Absent the enactment of the automatic stay provision, prison officials would
have the burden of justifying interim equitable relief. The automatic stay
provision effectively shifts the burden to those opposing a termination
of relief to establish a basis for interim equitable relief. The conflict
between the decision below and the decisions in Ruiz and Hadix therefore
warrants review.
3. Respondents also argue (Br. in Opp. 5-7) that the decision below does
not impair the purposes of the automatic stay provision, because the court
below stated (Pet. App. 21a) that "district courts must conform their
actions to the time limits in § 3626(e)(2) unless compelling reasons
for setting them aside can be articulated." That argument is unpersuasive
for two reasons.
First, the rule announced by the court below is quite different from the
regime that Congress sought to impose. Under the court of appeals' rule,
if the district court does not resolve the case within 90 days, the result
is to leave the decree in place at least for the duration of an appeal by
state officials, and until the case is resolved if the court articulates
a compelling reason for the delay. Under the statute, by contrast, the presumptive
result of delay is for the statutory stay to take immediate effect; the
decree remains in place only if the court finds traditional equitable grounds
for suspending the stay.
Second, even assuming the court of appeals' rule is identical in substance
to the rule Congress sought to impose, the court below failed to provide
any rationale for its holding that a court must comply with the statutory
time limit unless it has a compelling reason for setting it aside. If an
Act of Congress is constitutional, a court must comply with its terms, regardless
of how strong the court's reasons are for setting them aside. If, on the
other hand, a statute is unconstitutional, a court would not need any reason,
much less a compelling reason, for failing to comply with its mandate. The
court of appeals therefore had no authority to declare the automatic stay
provision unconstitutional, and then direct lower courts to follow its mandate
unless they have compelling reasons for setting it aside. See Reno v. ACLU,
521 U.S. 844, 882-884 (1997) (after declaring a statute unconstitutional,
a court may leave intact textually severable provisions and may impose a
limiting construction when the statute is readily susceptible to such a
construction, but it may not rewrite the law to conform to constitutional
requirements).
4. Finally, respondents contend (Br. in Opp. 7-10) that the court of appeals
correctly held that, if the automatic stay provision strips federal courts
of authority to issue interim equitable relief, it is unconstitutional.

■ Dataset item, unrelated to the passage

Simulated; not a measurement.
{"formula": "Zr2TiNiPd3As4", "space_group": "Pm", "property": "orbital make-up of the electronic states", "method": {"name": "r²SCAN, with Löwdin's projections of the states", "program": "our DFT code", "known_error": "In our tests on 61 crystals, our DFT code and VASP agreed within 0.05 eV on a centre and 1 point on a share nine times in ten, but another choice of orbitals often changes a share by 10 to 60% of itself, and typically moves a centre by 0.1 eV, or by 0.3 for an early metal's d and 0.7 for a metal's p."}, "notes": ["Our DFT code projects the states on free atoms' orbitals, made orthogonal by Löwdin's method, and our own script averages over energy, so counts and shares are approximate.", "A shell's centre is the mean energy of the middle 80% of its filled states, over all its element's atoms, and its marks are the means around their 10% and 90% points. Its count includes its share of the bonds, so a formally empty shell has one too.", "Energies are from the Fermi level, and states are counted down to −12 eV, or −17 for Zr 4d, Ti 3d, As 4s and As 4p. A shell may have gaps between its marks, so its centre is a mean and needn't be a level. Weight in a distant band can pull a mark far out, and the centre too.", "Densities of states are of both spins, and are converged to about 5%, except beside narrow peaks and in dips. Those at the Fermi level are averaged over about 0.1 eV, so beside a steep edge they take in its tail.", "The rest of the states lies in shells that aren't named, such as most elements' outer s, or in no orbital, as between the atoms. Most metals' empty p shells aren't projected on, so their neighbours' counts and shares take in part of that weight."], "structure": {"cell": {"a": 6.496, "b": 3.85, "c": 7.605, "beta": 91.24}, "sites": [["Zr", "1a", 0, 0, 0], ["Zr", "1b", 0.4393, 0.5, 0.5029], ["Ti", "1a", 0.5093, 0, 0.8744], ["Ni", "1b", 0.8187, 0.5, 0.7465], ["Pd", "1a", 0.1127, 0, 0.6246], ["Pd", "1a", 0.6108, 0, 0.2555], ["Pd", "1b", 0.3299, 0.5, 0.129], ["As", "1a", 0.1926, 0, 0.3103], ["As", "1a", 0.7236, 0, 0.584], ["As", "1b", 0.222, 0.5, 0.8132], ["As", "1b", 0.7184, 0.5, 0.0488]], "relaxed_in": "r²SCAN", "starting_structure": "a calculated one from the Open Quantum Materials Database"}, "values": {"filled_shells": {"Zr 4d": {"electrons_per_atom": 3.1, "centre_eV": -2.98, "lower_mark_eV": -7.7, "upper_mark_eV": -0.7}, "Ti 3d": {"electrons_per_atom": 2.9, "centre_eV": -2.2, "lower_mark_eV": -6.0, "upper_mark_eV": -0.6}, "Ni 3d": {"electrons_per_atom": 8.9, "centre_eV": -2.05, "lower_mark_eV": -3.8, "upper_mark_eV": -0.9}, "Pd 4d": {"electrons_per_atom": 9.2, "centre_eV": -3.68, "lower_mark_eV": -5.6, "upper_mark_eV": -1.7}, "As 4s": {"electrons_per_atom": 1.6, "centre_eV": -12.1, "lower_mark_eV": -12.8, "upper_mark_eV": -7.8}, "As 4p": {"electrons_per_atom": 3.8, "centre_eV": -4.16, "lower_mark_eV": -6.3, "upper_mark_eV": -1.2}}, "states_at_the_fermi_level_per_eV_per_atom": 0.14, "mean_states_per_eV_per_atom_in_ranges_from_the_fermi_level": {"−1.5 to 0 eV": 0.6, "−0.3 to 0 eV": 0.14, "0 to 0.3 eV": 0.37, "0 to 1.5 eV": 0.61}, "shares_at_the_fermi_level_percent": {"Zr 4d": 27, "Ti 3d": 24, "As 4p": 19, "Pd 4d": 16, "Ni 3d": 9, "As 4s": 1, "the rest": 4}, "states_at_the_fermi_level_per_eV_per_atom_of_its_element": {"Zr 4d": 0.21, "Ti 3d": 0.37, "Ni 3d": 0.15, "Pd 4d": 0.08, "As 4s": 0.004, "As 4p": 0.072}}, "ground_state": {"method": "r²SCAN", "program": "our DFT code", "energy_above_hull_meV_per_atom": 28, "magnetic_order": "none"}, "notes_on_the_results": {"notes": ["Within 1.5 eV of the Fermi level the density of states, per eV and atom and averaged over about 0.1 eV, is highest (0.89) at +1.15 eV. Within 1.5 eV of the Fermi level it is lowest (0.13) at −0.05 eV."]}, "run_times": {"this_property": ["Our DFT code, r²SCAN single point with density of states (11 atoms, 270 k-points, 1,530-point k-mesh for the density of states): 76 s on 16 vCPUs (AMD EPYC)."]}}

The cases cited by petitioner demonstrate that, if the statute were interpreted
to foreclose a court from suspending the automatic stay under traditional
equitable standards, it would raise a serious constitutional question. But
that is simply another reason that the court of appeals should have interpreted
the statute not to foreclose a court from issuing such interim relief. The
court of appeals' failure to interpret the statute in a way that would have
avoided a serious constitutional question warrants this Court's review.
* * * * *
For the reasons discussed above as well as those set forth in our petition,
the petition for a writ of certiorari should be granted.